EXERCISE SET:
a - List every person whom the commentary on Iran mentions by name.
b - Indicate whether each of these statements agrees with the commentary on Iran, answering yes or no and quoting the deciding words: (i) the kid who drove the school bus was 12 years old; (ii) the engine of the parked bus was off when the kid got behind the wheel; (iii) the first responders had appropriate training.
c - According to the commentary on Iran, to which country are the negotiators flying again?

PROVIDED PASSAGE:
# # # # # # #
AMATEUR HOUR IN WET MANURE

APRIL 19, 2026 – If ever there were a case for the superiority of experts over amateurs, we’re seeing it play out in the current fiasco over Iran. According to the latest reporting, the sometime Appalachian memoirist JD Vance,[1] along with the stereotypical New York real estate developer Steven Witkoff and Jared Kushner, all-around grifter and son-in-law of the Greatest Grifter in the History of Hyperbole, are flying off to Pakistan again to “negotiate” a resolution to one of the Biggest Stomps into Wet Manure in the History of . . . Wet Manure. The whole mess reminds me of the 12-year-old kid who on a lark, got behind the wheel of a parked school bus—engine running—and drove onto the Interstate for a mile or two before crashing into a ditch. The thing of it was, however, the first responders were adults with appropriate training, and the kid—whose prior record was longer than the bus—was ultimately sent to reform school.
# # # # # # #
INFORMATION SHOWN:
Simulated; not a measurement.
{"formula": "Sr2MnCu3Ge4", "space_group": "P-4m2", "property": "orbital make-up of the electronic states", "method": {"name": "r²SCAN, with Löwdin's projections of the states", "program": "our DFT code", "known_error": "In our tests on 61 crystals, our DFT code and VASP agreed within 0.05 eV on a centre and 1 point on a share nine times in ten, but another choice of orbitals often changes a share by 10 to 60% of itself, and typically moves a centre by 0.1 eV, or by 0.3 for an early metal's d and 0.7 for a metal's p."}, "notes": ["Our DFT code projects the states on free atoms' orbitals, made orthogonal by Löwdin's method, and our own script averages over energy, so counts and shares are approximate.", "A shell's centre is the mean energy of the middle 80% of its filled states, over all its element's atoms, and its marks are the means around their 10% and 90% points. Its count includes its share of the bonds, so a formally empty shell has one too.", "Energies are from the Fermi level, and states are counted down to −12 eV, or −17 for Ge 4s and Ge 4p. A shell may have gaps between its marks, so its centre is a mean and needn't be a level. Weight in a distant band can pull a mark far out, and the centre too.", "Densities of states are of both spins, and are converged to about 5%, except beside narrow peaks and in dips. Those at the Fermi level are averaged over about 0.1 eV, so beside a steep edge they take in its tail.", "The rest of the states lies in shells that aren't named, such as most elements' outer s, or in no orbital, as between the atoms. Most metals' empty p shells aren't projected on, so their neighbours' counts and shares take in part of that weight.", "The empty d shell of Sr is projected on for the shares, and not for the counts.", "The d shell of Sr is wide enough to take in part of the neighbours' states, so its weight at the Fermi level can be too high.", "The remaining notes are on the crystal's structure and ground state.", "r²SCAN can give a metal moments that are too large, or that the real one lacks, and can choose the wrong order."], "values": {"filled_shells": {"Mn 3d": {"electrons_per_atom": 5.6, "centre_eV": -2.99, "lower_mark_eV": -4.2, "upper_mark_eV": -1.1}, "Cu 3d": {"electrons_per_atom": 9.7, "centre_eV": -3.24, "lower_mark_eV": -4.0, "upper_mark_eV": -2.2}, "Ge 4s": {"electrons_per_atom": 1.6, "centre_eV": -8.42, "lower_mark_eV": -10.3, "upper_mark_eV": -3.0}, "Ge 4p": {"electrons_per_atom": 3.4, "centre_eV": -2.67, "lower_mark_eV": -5.5, "upper_mark_eV": -0.6}}, "states_at_the_fermi_level_per_eV_per_atom": 0.32, "mean_states_per_eV_per_atom_in_ranges_from_the_fermi_level": {"−1.5 to 0 eV": 0.53, "−0.3 to 0 eV": 0.37, "0 to 0.3 eV": 0.33, "0 to 1.5 eV": 0.33}, "shares_at_the_fermi_level_percent": {"Ge 4p": 51, "Sr 4d": 16, "Cu 3d": 12, "Mn 3d": 8, "Ge 4s": 6, "the rest": 7}, "states_at_the_fermi_level_per_eV_per_atom_of_its_element": {"Sr 4d": 0.26, "Mn 3d": 0.27, "Cu 3d": 0.13, "Ge 4s": 0.046, "Ge 4p": 0.41}}, "structure": {"cell": {"a": 4.261, "c": 10.403}, "sites": [["Sr", "2g", 0, 0.5, 0.2528], ["Mn", "1a", 0, 0, 0], ["Cu", "1b", 0.5, 0.5, 0], ["Cu", "2g", 0, 0.5, 0.6275], ["Ge", "1c", 0.5, 0.5, 0.5], ["Ge", "1d", 0, 0, 0.5], ["Ge", "2g", 0, 0.5, 0.8696]], "relaxed_in": "r²SCAN", "starting_structure": "a calculated one from the Alexandria database"}, "ground_state": {"method": "r²SCAN", "program": "our DFT code", "energy_above_hull_meV_per_atom": 39, "magnetic_order": "antiferromagnetic"}, "notes_on_the_results": {"notes": ["Within 1.5 eV of the Fermi level the density of states, per eV and atom and averaged over about 0.1 eV, is highest (0.71) at −1.30 eV. Within 1.5 eV of the Fermi level it is lowest (0.26) at +0.55 eV."]}, "run_times": {"this_property": ["Our DFT code, r²SCAN single point with density of states, 2 runs (20 atoms, 192 k-points, 1,024-point k-mesh for the density of states, spin-polarised): 2.8 to 3.0 min each on 16 vCPUs (AMD EPYC).", "Of these, the runs added for the analysis of the shells (methods run: r²SCAN) used 45 vCPU-minutes.", "Of these, the runs added for the analysis of the Fermi level (methods run: r²SCAN) used 47 vCPU-minutes.", "A calculation may also rest on runs that weren't added for it."]}}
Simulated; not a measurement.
{"formula": "K4MgU3N8", "space_group": "R-3m", "property": "relaxed structure and formation energy", "method": {"name": "r²SCAN", "program": "dft", "known_error": "On compounds of Pa to Cm in our tests, with or without rVV10, it missed over 50 measured formation enthalpies by 0.07 to 0.08 eV per atom and 147 volumes by 2.2% on average. Its competing phases and elements may have used any of our builds. Put on one zero, their energies agreed within 0.13 meV per atom in nine of ten, but about one magnetic run in fifty ended in another state."}, "notes": ["A learned potential took the relaxation's first steps, and DFT finished it. No distortion of lower symmetry was looked for, except any that an order of spins or orbitals brings, so the crystal may be unstable against one.", "The values with spin–orbit coupling rest on a further run, with no atom moved. All the others leave it out. With Pa to Cm we haven't tested the coupling's effect on the formation energy against measurement, and it can differ much between functionals and between programs.", "The hull is built from a list of measured and predicted phases of these elements, in the same method. Most of those were relaxed by a learned potential and then loosely by DFT, which in a few left the potential's cell as it was.", "In our tests the cohesive energies of Th to Cm missed by up to 1 eV per atom.", "A label such as K1 counts that element's sites, in the structure's order.", "The formation energy is relative to bcc K, hcp Mg, α-U and N₂ molecules.", "Our list of phases has no other structure of this formula, so none was compared.", "In our tests against measurement, r²SCAN bound U₂N₃ too strongly, by 0.12 to 0.15 eV per atom, though it had UN's formation energy right.", "Uranium has no stable isotope, so this crystal is radioactive.", "The gap in r²SCAN is typically 20 to 30% too narrow, by our tests.", "With spin–orbit coupling a gap in r²SCAN is usually too narrow, so it needn't be nearer the real one than the gap without."], "caution": "Some of these results are doubtful; see the notes after them.", "values": {"formation_energy_eV_per_atom": -1.06, "energy_above_hull_meV_per_atom": 14, "cohesive_energy_eV_per_atom": 4.8, "band_gap_eV": 1.43, "density_g_per_cm3": 6.4, "volume_Å3_per_atom": 16.33, "magnetic_order": "none", "formation_energy_with_spin_orbit_eV_per_atom": -1.101, "band_gap_with_spin_orbit_eV": 1.05, "dimensions_of_bonding": 3, "is_polar": false, "nearest_neighbours_Å": {"U–N": 2.17, "Mg–N": 2.38, "K–N": 2.82}, "neighbours": {"K1": "6 N at 2.82 Å", "K2": "6 N (2 at 2.90 and 4 at 2.98 Å)", "Mg": "6 N at 2.38 Å [MgN₆ octahedron, angles 77 to 103°]", "U": "6 N (4 at 2.17 and 2 at 2.26 Å), 4 U at 3.46 Å and 2 Mg at 3.46 Å [UN₆ octahedron, angles 77 to 103°]", "N1": "3 U at 2.26 Å and 3 K at 2.90 Å", "N2": "2 U at 2.17 Å, 1 Mg at 2.38 Å and 3 K (1 at 2.82 and 2 at 2.98 Å)"}, "shortest_distances_of_other_pairs_Å": {"K–K": 3.46, "K–Mg": 3.74, "K–U": 3.74}, "lowest_mixture_of_other_formulas": [{"formula": "KUN2", "space_group": "R-3m", "share_of_atoms": 0.667, "formation_energy_eV_per_atom": -1.244, "structure_is_from": "our own calculations"}, {"formula": "Mg3UN4", "space_group": "I4/mmm", "share_of_atoms": 0.167, "formation_energy_eV_per_atom": -1.314, "structure_is_by_analogy": true}, {"formula": "KN2", "space_group": "C2/m", "share_of_atoms": 0.125, "formation_energy_eV_per_atom": -0.21, "structure_is_from": "Alexandria"}, {"formula": "K", "share_of_atoms": 0.042}], "energy_above_that_mixture_meV_per_atom": 14}, "structure": {"cell": {"a": 6.91, "c": 18.956}, "sites": [["K", "3a", 0, 0, 0], ["K", "9e", 0.5, 0, 0], ["Mg", "3b", 0, 0, 0.5], ["U", "9d", 0.5, 0, 0.5], ["N", "6c", 0, 0, 0.2222], ["N", "18h", 0.1535, 0.8465, 0.1129]], "relaxed_in": "r²SCAN", "before_relaxation": {"source": "a calculated one from the Alexandria database", "space_group": "R-3m", "cell": {"a": 6.955, "c": 19.075}, "sites": [["K", "3a", 0, 0, 0], ["K", "9e", 0.5, 0, 0], ["Mg", "3b", 0, 0, 0.5], ["U", "9d", 0.5, 0, 0.5], ["N", "6c", 0, 0, 0.2216], ["N", "18h", 0.1531, 0.8469, 0.1133]]}}, "notes_on_the_results": {"notes": ["Through its 6 N, Mg shares edges with 6 U. Through its 6 N, U shares edges with 2 Mg and 4 U. That count leaves out K.", "No moments survive from a start with parallel spins.", "Whether the band gap is direct is left open, since the calculated cell is nearly 4 copies of a smaller one, whose bands it folds together."]}, "run_times": {"relaxation_and_ground_state": ["The learned potential PET-OMat, first guess at the structure, which DFT may not use (16 atoms): 7 s on 4 vCPUs (Intel Xeon).", "r²SCAN single point, 3 runs (16 atoms): from 8 s (3×3×3 k-mesh) to 19 s (50 k-points, spin-polarised) on 4 vCPUs, summing to 38 s.", "r²SCAN relaxation (16 atoms, 50 k-points, 6 steps): 87 s on 4 vCPUs (Intel Xeon).", "r²SCAN single point with band energies, 2 runs (16 atoms, 50 k-points): 9 s (bands at 33 k-points) and 10 s (bands at 11 k-points) on 4 vCPUs.", "r²SCAN+SOC single point with band energies, 2 runs (16 atoms, 3×3×3 k-mesh): 20 s (bands at 11 k-points) and 20 s (with a search for the band edges over many further k-points) on 16 vCPUs (Intel Xeon).", "Together these used 21 vCPU-minutes."]}}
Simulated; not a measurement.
{"formula": "Ca4CuZn", "space_group": "P4/mmm", "property": "optical response and colour of a metal", "method": {"name": "r²SCAN", "program": "dft", "known_error": "In our tests on 21 metals, its reflectance near 633 nm missed the measured one by 4 percentage points in the median, but by 19 to 28 in copper, TiN and AuAl₂, and in an earlier test by 38 in VN."}, "notes": ["The spectrum is that of independent particles, without local fields or spin–orbit coupling. The free electrons' damping isn't calculated, but taken as 0.1 eV. The transitions between bands are smeared by 0.1 eV, and their lifetimes, which would smooth peaks and dips, are left out.", "A reflectance is a flat surface's at normal incidence, and the colour is that of its mirror reflection in daylight. They and ε are means over polarisations. The film is free-standing and has that mean ε, and the sunlight is AM1.5G. The sphere is far smaller than the wavelength, and a value for a range is a mean over photon energy. The dip is the lowest clear local minimum from 390 to 750 nm, and its place is only rough.", "These are the figures of the magnetic order that is given, and can change much with that order. The plasma energy and colour can be far off if the moments are false.", "The lowest plasmon is taken as the first energy at which ε₁ rises through zero with an ε₂ under 2, or under 5 if that zero is sharp. The strongest peak of energy loss can lie far higher. Over 8 eV ε₁ often grazes zero, so the plasmon can be many eV wide, and another zero could have counted. Its energy hasn't been tested against measurement."], "caution": "The crystal's structure or ground state is in some doubt; see the notes after the results.", "structure": {"cell": {"a": 3.653, "c": 13.214}, "sites": [["Ca", "2g", 0, 0, 0.3646], ["Ca", "2h", 0.5, 0.5, 0.1283], ["Cu", "1a", 0, 0, 0], ["Zn", "1d", 0.5, 0.5, 0.5]], "relaxed_in": "r²SCAN", "starting_structure": "a calculated one from the Alexandria database"}, "values": {"unscreened_plasma_energy_of_free_electrons_eV": 4.34, "least_unscreened_plasma_energy_over_polarisations_eV": 4.24, "polarisation_of_plasmon_and_onset": "none, as they are those of the mean ε", "lowest_plasmon_eV": 9.8, "interband_onset_eV": null, "reflectance_percent": {"450 nm": 44, "550 nm": 74, "633 nm": 76, "650 nm": 75}, "permittivity_at_633_nm": {"ε1": -11, "ε2": 6.9}, "dip_in_reflectance": {"wavelength_nm": 440, "reflectance_percent": 41}, "interband_ε2": {"0.5 eV": 57, "0.75 eV": 19, "1 eV": 15, "1.25 eV": 14, "1.5 eV": 13, "2 eV": 5.9, "3 eV": 3.7, "5 eV": 3.4}, "plasmonic_quality_−ε1/ε2_at_633_nm": 1.6, "colour_CIELAB": {"L*": 88, "a*": -6, "b*": 22, "C*": 22}, "sunlight_absorbed_by_an_opaque_piece_percent": 30, "daylight_through_a_10_nm_film_percent": 57, "width_of_hyperbolic_range_eV": 0.0, "absorption_of_a_small_sphere_in_water_um2_per_um3": {"400 to 700 nm": 54, "700 to 1350 nm": 6.4}, "mean_interband_ε2_from_800_to_2500_nm": 19}, "ground_state": {"method": "r²SCAN", "program": "dft", "energy_above_hull_meV_per_atom": 40, "magnetic_order": "ferromagnetic", "kind_of_order_is_decided_in_this_method": false}, "notes_on_the_results": {"notes": ["The free electrons' plasma energy is 4.34 eV (4.2 across c and 4.5 along c). The mean ε₁ first rises through zero at 3.92 eV, but with an ε₂ of 3.3 that is too damped to count as a plasmon. With such a loss a zero counts only if its width is under a fifth of its energy, and this one's width is more than that energy. The lowest zero that is sharp, or has little loss, is the plasmon at 9.80 eV.", "Up to 8 eV, the mean ε₂ of the transitions between bands has local peaks of 3.9 at 2.9 eV and 4.2 at 4.4 eV. It is already over 1 at 0.3 eV, the lowest energy that is looked at, so no onset is given. A clear window, in which it stays under 1 just above the plasmon, is looked for only where the plasmon lies under 5 eV.", "At 633 nm, depending on the polarisation, it reflects 75% across c and 77% along c, a contrast of 2 points.", "Between 0.5 and 5 eV, a small sphere of it in water absorbs with its most prominent peak at 2.61 eV, where its cross-section for each volume is 96 μm² per μm³ and ε is −4.0 + 2.8i for the polarisation that absorbs most. The sphere's plasmon needs ε₁ near −3.5 and a small ε₂.", "From 4.21 eV to 4.79 eV, ε₁ is negative for one polarisation and positive for another, and that is the widest of several such stretches. But to count as hyperbolic it has to be larger in size than ε₂ in both, and no such range is 0.05 eV wide. Within that stretch it comes nearest at 4.46 eV, where ε is −0.62 + 4.3i across c and 0.59 + 4.1i along c.", "The remaining notes are on the crystal's structure and ground state.", "The magnetic order is undecided, since no order with opposed spins was tried. DFT often gives a metal weak moments that the real one lacks, so this one's may not be real."]}, "run_times": {"this_property": ["r²SCAN single point with independent-particle optics (6 atoms, 484 k-points, 242-point k-mesh for the optics, 107 bands, k·p interpolation between the k-points, spin-polarised): 2.1 min on 4 vCPUs (AMD EPYC)."]}}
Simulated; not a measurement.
{"formula": "InSn2Bi", "space_group": "Pmmn", "property": "optical response and colour of a metal", "method": {"name": "r²SCAN+rVV10", "program": "dft", "known_error": "In our tests on 21 metals, its reflectance near 633 nm missed the measured one by 4 percentage points in the median, but by 19 to 28 in copper, TiN and AuAl₂, and in an earlier test by 38 in VN."}, "notes": ["The spectrum is that of independent particles, without local fields or spin–orbit coupling. The free electrons' damping isn't calculated, but taken as 0.1 eV. The transitions between bands are smeared by 0.1 eV, and their lifetimes, which would smooth peaks and dips, are left out.", "A reflectance is a flat surface's at normal incidence, and the colour is that of its mirror reflection in daylight. They and ε are means over polarisations. The film is free-standing and has that mean ε, and the sunlight is AM1.5G. The sphere is far smaller than the wavelength, and a value for a range is a mean over photon energy.", "The lowest plasmon is taken as the first energy at which ε₁ rises through zero with an ε₂ under 2, or under 5 if that zero is sharp. The strongest peak of energy loss can lie far higher. Over 8 eV ε₁ often grazes zero, so the plasmon can be many eV wide, and another zero could have counted. Its energy hasn't been tested against measurement."], "structure": {"origin_choice": 2, "cell": {"a": 3.284, "b": 6.121, "c": 11.2}, "sites": [["In", "2a", 0.25, 0.25, 0.134], ["Sn", "2a", 0.25, 0.25, 0.6181], ["Sn", "2b", 0.25, 0.75, 0.6238], ["Bi", "2b", 0.25, 0.75, 0.1221]], "relaxed_in": "r²SCAN+rVV10", "starting_structure": "a calculated one from the Alexandria database"}, "values": {"unscreened_plasma_energy_of_free_electrons_eV": 7.4, "least_unscreened_plasma_energy_over_polarisations_eV": 7.01, "polarisation_of_plasmon_and_onset": "none, as they are those of the mean ε", "lowest_plasmon_eV": 13.36, "interband_onset_eV": null, "reflectance_percent": {"450 nm": 85, "550 nm": 84, "633 nm": 83, "650 nm": 82}, "permittivity_at_633_nm": {"ε1": -38, "ε2": 32}, "interband_ε2": {"0.5 eV": 158, "0.75 eV": 79, "1 eV": 50, "1.25 eV": 47, "1.5 eV": 52, "2 eV": 29, "3 eV": 7.4, "5 eV": 3.8}, "plasmonic_quality_−ε1/ε2_at_633_nm": 1.2, "colour_CIELAB": {"L*": 93, "a*": 0, "b*": -1, "C*": 1}, "sunlight_absorbed_by_an_opaque_piece_percent": 17, "daylight_through_a_10_nm_film_percent": 11, "width_of_hyperbolic_range_eV": 0.0, "absorption_of_a_small_sphere_in_water_um2_per_um3": {"400 to 700 nm": 5.2, "700 to 1350 nm": 1.9}, "mean_interband_ε2_from_800_to_2500_nm": 67}, "ground_state": {"method": "r²SCAN+rVV10", "program": "dft", "energy_above_hull_meV_per_atom": 68, "magnetic_order": "none"}, "notes_on_the_results": {"notes": ["The free electrons' plasma energy is 7.40 eV (7.8 along a, 7.4 along b and 7.0 along c). With the transitions between bands, the lowest plasmon lies at 13.36 eV, where the mean ε₁ rises through zero and ε₂, with the free electrons' part, is 0.26.", "Up to 8 eV, the mean ε₂ of the transitions between bands has a local peak of 4.7 at 5.3 eV. It is already over 1 at 0.3 eV, the lowest energy that is looked at, so no onset is given. A clear window, in which it stays under 1 just above the plasmon, is looked for only where the plasmon lies under 5 eV.", "At 633 nm, depending on the polarisation, it reflects 82% along a, 85% along b and 81% along c, a contrast of 4 points.", "Between 0.5 and 5 eV, a small sphere of it in water absorbs with its most prominent peak at 4.64 eV, where its cross-section for each volume is 161 μm² per μm³ and ε is −3.4 + 2.0i for the polarisation that absorbs most. The sphere's plasmon needs ε₁ near −3.5 and a small ε₂.", "The remaining notes are on the crystal's structure and ground state.", "The crystal's relaxation began in space group P2_1/m with 8 atoms in the primitive cell, and ended within 0.03 Å of the higher symmetry of space group Pmmn."]}, "run_times": {"this_property": ["r²SCAN+rVV10 single point with independent-particle optics (8 atoms, 264 k-points, 62 empty bands): 9.2 min on 16 vCPUs (AMD EPYC)."]}}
# # # # # # #
SOLUTIONS TO THE TASKS:
a - JD Vance, Steven Witkoff and Jared Kushner.

b - (i) Yes: "the 12-year-old kid". (ii) No: "engine running". (iii) Yes: "the first responders were adults with appropriate training".

c - Pakistan.